Stoya’s initial revelation gave 12 other women the courage to come forward with allegations against Deen, a then-popular male porn star and columnist.

Since then, the actress has been making moves to reenter the industry and returned to TrenchcoatX, a progressive porn startup with Kayden Kross. Speaking of her life since then, she said: “What I don't want is for my entire career and therefore entire life to be all about James and what he did to me. Has my life not been all about James and what he did to me for long enough?”

She told New York Magazine about her startup, part of a mission to make porn that isn’t “total shit” or “garbage”. She’s been directing a project since April about a 26-year-old transgender activist, Ava, documenting her transition.

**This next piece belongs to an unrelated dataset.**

{"formula": "ordered Hf₀.₅Zr₀.₅O₂", "sg": "Pc, no. 7", "case": "(V_Hf–V_O) defect complex, polar orthorhombic phase, Hf and Zr in alternate (001) planes, charge -3, spin 1/2, on the O site with 2 Hf and 1 Zr at a mean 2.11 Å, about C1 symmetry, nucleus: O with 2 Hf at 2.11 to 2.24 Å and 2 Zr at 2.13 to 2.28 Å, 2.28 Å from the atom with the most spin", "xc": "r2SCAN on HSE06 geometries", "remark": "in a test radical the isotropic part was over 25% off the all-electron value", "isotropic part of the ¹⁷O hyperfine tensor [MHz]": -17.1, "oxygen-17 anisotropic hyperfine constant b, defined by A∥ = a + 2b [MHz]": -1.66}
{"formula": "α-quartz SiO₂", "sg": "P3₂21, no. 154", "case": "(C_O–N_O) defect complex, charge 0, spin 1/2, about C1 symmetry, nucleus: O with 2 Si at 1.61 to 1.62 Å, 2.75 Å from the atom with the most spin", "xc": "PBEsol on HSE06 geometries", "isotropic part of the ¹⁷O hyperfine tensor [MHz]": -4.32, "oxygen-17 anisotropic hyperfine constant b, defined by A∥ = a + 2b [MHz]": -3.68, "quadrupolar coupling constant χ of oxygen-17 [MHz]": -4.73, "Voronoi atomic spin population ρ [electrons]": 0.022}
{"formula": "zircon-type HfSiO₄", "case": "N_O center, charge +2, spin 1/2, about C1 symmetry, nucleus: O with 1 Si at 1.60 Å and 2 Hf at 2.14 to 2.33 Å, 2.48 Å from the atom with the most spin", "xc": "PBEsol on HSE06 geometries", "remark": "a lower, rearranged state exists", "isotropic part of the ¹⁷O hyperfine tensor [MHz]": -5.01, "oxygen-17 anisotropic hyperfine constant b, defined by A∥ = a + 2b [MHz]": -12.3, "quadrupolar coupling constant χ of oxygen-17 [MHz]": -2.61, "Voronoi atomic spin population ρ [electrons]": 0.075}
{"formula": "monoclinic HfO₂", "sg": "P2₁/c, no. 14", "case": "Hfᵢ center, charge +1, spin 1/2, about C1 symmetry, nucleus: O with 5 Hf at 2.15 to 2.47 Å and 1 O at 2.43 Å, 2.47 Å from the atom with the most spin", "xc": "DD-PBE0 on HSE06 geometries", "isotropic part of the ¹⁷O hyperfine tensor [MHz]": -14.5, "oxygen-17 anisotropic hyperfine constant b, defined by A∥ = a + 2b [MHz]": -1.24, "quadrupolar coupling constant χ of oxygen-17 [MHz]": -2.27, "Voronoi atomic spin population ρ [electrons]": 0.013}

She intends to keep pushing the pornographic envelope, with ideas of "self-expression and of rebellion”, picking up on age as well as gender.

“Ava wanting to show a sexualized trans body is what inspired me to say, Okay, I want to show a sexualized aging body,” she said. “And I'm really the best person positioned to do this.”

Stoya also discussed the strength of the male gaze she felt imposing on her from a young age, and her will to empower herself in the face of it. She asserted: “When I was 17, I would walk around in these enormously baggy army pants and a big baggy sweatshirt and no make-up and definitely not sexy hair, kind of smelly, and I still got harassed and groped. I learned that by virtue of walking out of my front door, I am seen by sections of the world as someone they can just take sexual pleasure from.” She added that she’s proud of the sexuality that she maintains “under her conditions”.

Additionally, she voiced her displeasure with the avalanche of questions she receives about feminism. She said: “I think part of my problem is, don't put me in the pink corner. I am a deeply conflicted feminist person who gets regularly called a feminist pornographer when I see nothing inherently feminist about the pornography I produce. Feminism is not my focus.”